For our project(trueno) which is a Graph Database, we need to do Joins in order to traverse the graph. We are using Elasticsearch as our distributed storage engine.
Basically, we have done many tweaks to get pretty good performance, such as TransportClient instead of rest, and pure WebSockets to extract and index Vertices and Edges from the storage.
We have been evaluating how to better do traversals. We where using the SIREn Join plugin, but it is pretty slow and can only do 2 step joins. We are very aware that Join operations in a distributed system are very expensive but we need to do the traversal anyways. Our options seems to be the following:
- Application Side Joins(too many round trips, therefore slow)
- Use the parent or nested features to store the vertices and edges(If graph is fully connected, it wont be scalable since all documents needs to reside in the same shard).
Is there a way to use the Script or Plugin interfaces to do something like the following?:
1- The user define the graph traversal query.
2- Sends the query to a plugin or script.
3- The plugin or script optimizes the traversal.

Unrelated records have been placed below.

When gaseous ScMe3 (name: trimethylscandium) is calculated with ωB97M-V//ωB97X-D3(BJ) (remark: not checked against measurements), the vertical ionization energy is 8.94 eV, the adiabatic ionization energy is 8.17 eV, the vertical electron affinity is 0.35 eV, the adiabatic electron affinity is 0.53 eV and the anion vertical detachment energy is 0.65 eV.
When gaseous Rh(Me-amd)(C2H4) (name: (N,N'-dimethylacetamidinato)(ethylene)rhodium) is calculated with B2GP-PLYP-D3(BJ)//ωB97X-D3(BJ) (remark: not checked against measurements; an electronic state is unsure), the vertical ionization energy is 6.91 eV.
When gaseous GeEtCl2 (name: dichloro(ethyl)germanium) is calculated with PBE0-D3(BJ)//ωB97X-D3(BJ) (remark: not checked against measurements), the vertical ionization energy is 8.54 eV, the adiabatic ionization energy is 7.54 eV, the vertical electron affinity is 1.89 eV, the adiabatic electron affinity is 2.72 eV and the anion vertical detachment energy is 3.26 eV.
When gaseous AlMe(NH3) (name: ammine(methyl)aluminium) is calculated with B2GP-PLYP-D3(BJ)//ωB97X-D3(BJ) (remark: not checked against measurements), the vertical ionization energy is 6.47 eV and the adiabatic ionization energy is 6.17 eV.
When gaseous HfH(iPr)3 (name: hydridotriisopropylhafnium) is calculated with PBE0-D3(BJ)//ωB97X-D3(BJ) (remark: not checked against measurements), the vertical ionization energy is 8.01 eV and the adiabatic ionization energy (the cation is rearranged) is 7.19 eV.
When gaseous SiMe(SiH3) (name: methyl(silyl)silicon) is calculated with ωB97M-V//ωB97X-D3(BJ) (remark: not checked against measurements), the vertical ionization energy is 8.19 eV, the adiabatic ionization energy is 7.67 eV, the vertical electron affinity is 1.00 eV, the adiabatic electron affinity is 1.20 eV and the anion vertical detachment energy is 1.30 eV.
We ran PBE0-D3(BJ)//ωB97X-D3(BJ) on gaseous SiF3(OPh) (name: trifluoro(phenoxy)silane) (remark: not checked against measurements) and found that its vertical ionization energy is 9.06 eV and its adiabatic ionization energy is 8.67 eV.
We ran ωB97M-V//ωB97X-D3(BJ) on gaseous PMe2(OSiMe3) (name: dimethyl(trimethylsiloxy)phosphine) (remark: not checked against measurements) and found that its vertical ionization energy is 8.33 eV and its adiabatic ionization energy is 7.44 eV.
We ran PBE0-D3(BJ)//ωB97X-D3(BJ) on gaseous Hf(vinyl)4 (name: tetravinylhafnium) (remark: not checked against measurements) and found that its vertical ionization energy is 8.93 eV, its adiabatic ionization energy (the cation is rearranged) is 5.32 eV, its adiabatic electron affinity is 0.55 eV and its anion vertical detachment energy is 0.79 eV.
When gaseous TeO2Br (name: bromodioxotellurium) is calculated with r2SCAN-D4//ωB97X-D3(BJ) (remark: not checked against measurements), the vertical ionization energy is 10.60 eV, the adiabatic ionization energy (the cation is rearranged) is 9.61 eV, the vertical electron affinity is 3.82 eV, the adiabatic electron affinity is 4.19 eV and the anion vertical detachment energy is 4.31 eV.
We ran B2GP-PLYP-D3(BJ)//ωB97X-D3(BJ) on gaseous Ru(CO)(PH3) (name: carbonyl(phosphine)ruthenium) (remark: not checked against measurements; a ground state's spin is unsure) and found that its vertical ionization energy is 7.11 eV, its adiabatic ionization energy is 6.62 eV and its adiabatic electron affinity is 1.29 eV.
When gaseous BMe3 (name: trimethylborane) is calculated with PBE0-D3(BJ)//ωB97X-D3(BJ), the vertical ionization energy is 10.58 eV and the adiabatic ionization energy is 9.61 eV.
When gaseous SnF2I (name: difluoroiodotin) is calculated with B2GP-PLYP-D3(BJ)//ωB97X-D3(BJ) (remark: not checked against measurements), the vertical ionization energy is 9.67 eV, the adiabatic ionization energy is 8.93 eV and the adiabatic electron affinity is 4.03 eV.
When gaseous (SiH2O)3 (name: cyclotrisiloxane) is calculated with PBE0-D3(BJ)//ωB97X-D3(BJ), the vertical ionization energy is 10.20 eV and the adiabatic ionization energy is 10.24 eV.
We ran B2GP-PLYP-D3(BJ)//ωB97X-D3(BJ) on gaseous LuMe3 (name: trimethyllutetium) (remark: not checked against measurements) and found that its vertical ionization energy is 8.43 eV, its adiabatic ionization energy is 7.89 eV, its vertical electron affinity is 0.59 eV, its adiabatic electron affinity is 0.79 eV and its anion vertical detachment energy is 0.83 eV.
When gaseous V(OiPr)3 (name: triisopropoxovanadium) is calculated with B2GP-PLYP-D3(BJ)//ωB97X-D3(BJ) (remark: not checked against measurements), the vertical ionization energy is 6.66 eV, the adiabatic ionization energy is 5.89 eV, the vertical electron affinity is 0.01 eV and the adiabatic electron affinity is 0.78 eV.
When gaseous GaBr2 (name: gallium dibromide) is calculated with CCSD(T)//ωB97X-D3(BJ) (remark: not checked against measurements), the vertical ionization energy is 8.81 eV, the adiabatic ionization energy is 7.80 eV, the vertical electron affinity is 2.53 eV, the adiabatic electron affinity is 3.17 eV and the anion vertical detachment energy is 3.71 eV.
We ran CCSD(T)//ωB97X-D3(BJ) on gaseous InH3(OMe2) (name: (dimethyl ether)trihydridoindium) (remark: not checked against measurements) and found that its vertical ionization energy is 9.72 eV, its adiabatic electron affinity (the anion is in loosely held pieces) is 0.15 eV and its anion vertical detachment energy (the anion is in loosely held pieces) is 1.35 eV.
We ran CCSD(T)//ωB97X-D3(BJ) on gaseous InHBr (name: bromohydridoindium) (remark: not checked against measurements) and found that its vertical ionization energy is 8.19 eV, its adiabatic ionization energy is 7.26 eV, its vertical electron affinity is 1.79 eV, its adiabatic electron affinity is 2.29 eV and its anion vertical detachment energy is 2.59 eV.
When gaseous SiH2ClBr (name: bromochlorosilane) is calculated with ωB97M-V//ωB97X-D3(BJ), the vertical ionization energy is 11.01 eV and the adiabatic ionization energy is 10.66 eV.
When gaseous B(NMe2) (name: (dimethylamido)boron) is calculated with CCSD(T)//ωB97X-D3(BJ), the vertical ionization energy is 8.53 eV.
We ran r2SCAN-D4//ωB97X-D3(BJ) on gaseous Ru(C4H6) (name: (butadiene)ruthenium) (remark: not checked against measurements) and found that its vertical ionization energy is 6.36 eV, its adiabatic ionization energy is 6.30 eV, its vertical electron affinity is 0.43 eV, its adiabatic electron affinity is 0.47 eV and its anion vertical detachment energy is 0.45 eV.
When gaseous GeF(OH)3 (name: fluorotrihydroxygermane) is calculated with PBE0-D3(BJ)//ωB97X-D3(BJ) (remark: not checked against measurements), the vertical ionization energy is 11.90 eV, the adiabatic ionization energy is 11.16 eV, the adiabatic electron affinity is 0.38 eV and the anion vertical detachment energy is 2.62 eV.
We ran ωB97M-V//ωB97X-D3(BJ) on gaseous Pd(OAc) (name: (acetato)palladium) (remark: not checked against measurements; spin-contaminated; lacks the spin-orbit correction) and found that its vertical ionization energy is 9.15 eV.
When gaseous Zr(NMe2)(OH) (name: (dimethylamido)(hydroxo)zirconium) is calculated with PBE0-D3(BJ)//ωB97X-D3(BJ) (remark: not checked against measurements; a ground state's spin is unsure), the vertical ionization energy is 5.86 eV, the adiabatic ionization energy is 5.58 eV, the vertical electron affinity is 0.29 eV and the adiabatic electron affinity is 0.45 eV.
When gaseous TeCl (name: tellurium monochloride) is calculated with ωB97M-V//ωB97X-D3(BJ) (remark: not checked against measurements), the vertical ionization energy is 8.94 eV, the adiabatic ionization energy is 8.89 eV, the vertical electron affinity is 2.16 eV and the anion vertical detachment energy is 2.36 eV.
We ran CCSD(T)//ωB97X-D3(BJ) on gaseous GaCl(NH2)2 (name: diamidochlorogallium) and found that its vertical ionization energy is 9.73 eV.
We ran ωB97M-V//ωB97X-D3(BJ) on gaseous 1,2,4,5-C6H2F4 (name: 1,2,4,5-tetrafluorobenzene) and found that its vertical ionization energy is 9.49 eV and its adiabatic ionization energy is 9.13 eV.
We ran CCSD(T)//ωB97X-D3(BJ) on gaseous AlMe2(vinyl) (name: dimethyl(vinyl)aluminium) (remark: not checked against measurements) and found that its vertical ionization energy is 9.91 eV and its adiabatic ionization energy is 8.98 eV.
When gaseous Ni(CO)(CNMe) (name: carbonyl(methyl isocyanide)nickel) is calculated with ωB97M-V//ωB97X-D3(BJ) (remark: not checked against measurements; unsure, as CCSD(T) disagrees; the double hybrid and the other functionals disagree), the vertical ionization energy is 6.35 eV and the adiabatic ionization energy is 6.12 eV.
When gaseous NH2I (name: iodoamine) is calculated with r2SCAN-D4//ωB97X-D3(BJ) (remark: this method's mean absolute error is over its lab check's limit), the vertical ionization energy is 9.14 eV.
We ran ωB97M-V//ωB97X-D3(BJ) on gaseous WCl2 (name: tungsten dichloride) (remark: not checked against measurements; a ground state's spin is unsure) and found that its vertical ionization energy is 8.30 eV, its adiabatic ionization energy is 8.04 eV, its vertical electron affinity is 1.89 eV, its adiabatic electron affinity is 2.15 eV and its anion vertical detachment energy is 2.20 eV.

4- Within the plugin or script, the search is performed internally by steps, example:
Explanation: Start from vertex with id 1. Get it's neighbors, then get those neighbor's neighbors where property a > 5
5- Return the whole set of documents resulting from the traversal to the client.
The aims from this are:
1- Minimize roundtrips.
2- Optimize search within ElasticSearch and not from the client side.
We have the following structure in the storage.
- Every graph is an Index
- Every index has two types (vertices and edges)
Any suggestion on how to approach this in a performant way? Also, is possible to invoke an plugin endpoint from the TransportClient?
Thanks in advanced for your help, we really appreciate it.
PD: We have been all over the latest documentation but we where unable to find answers to these questions.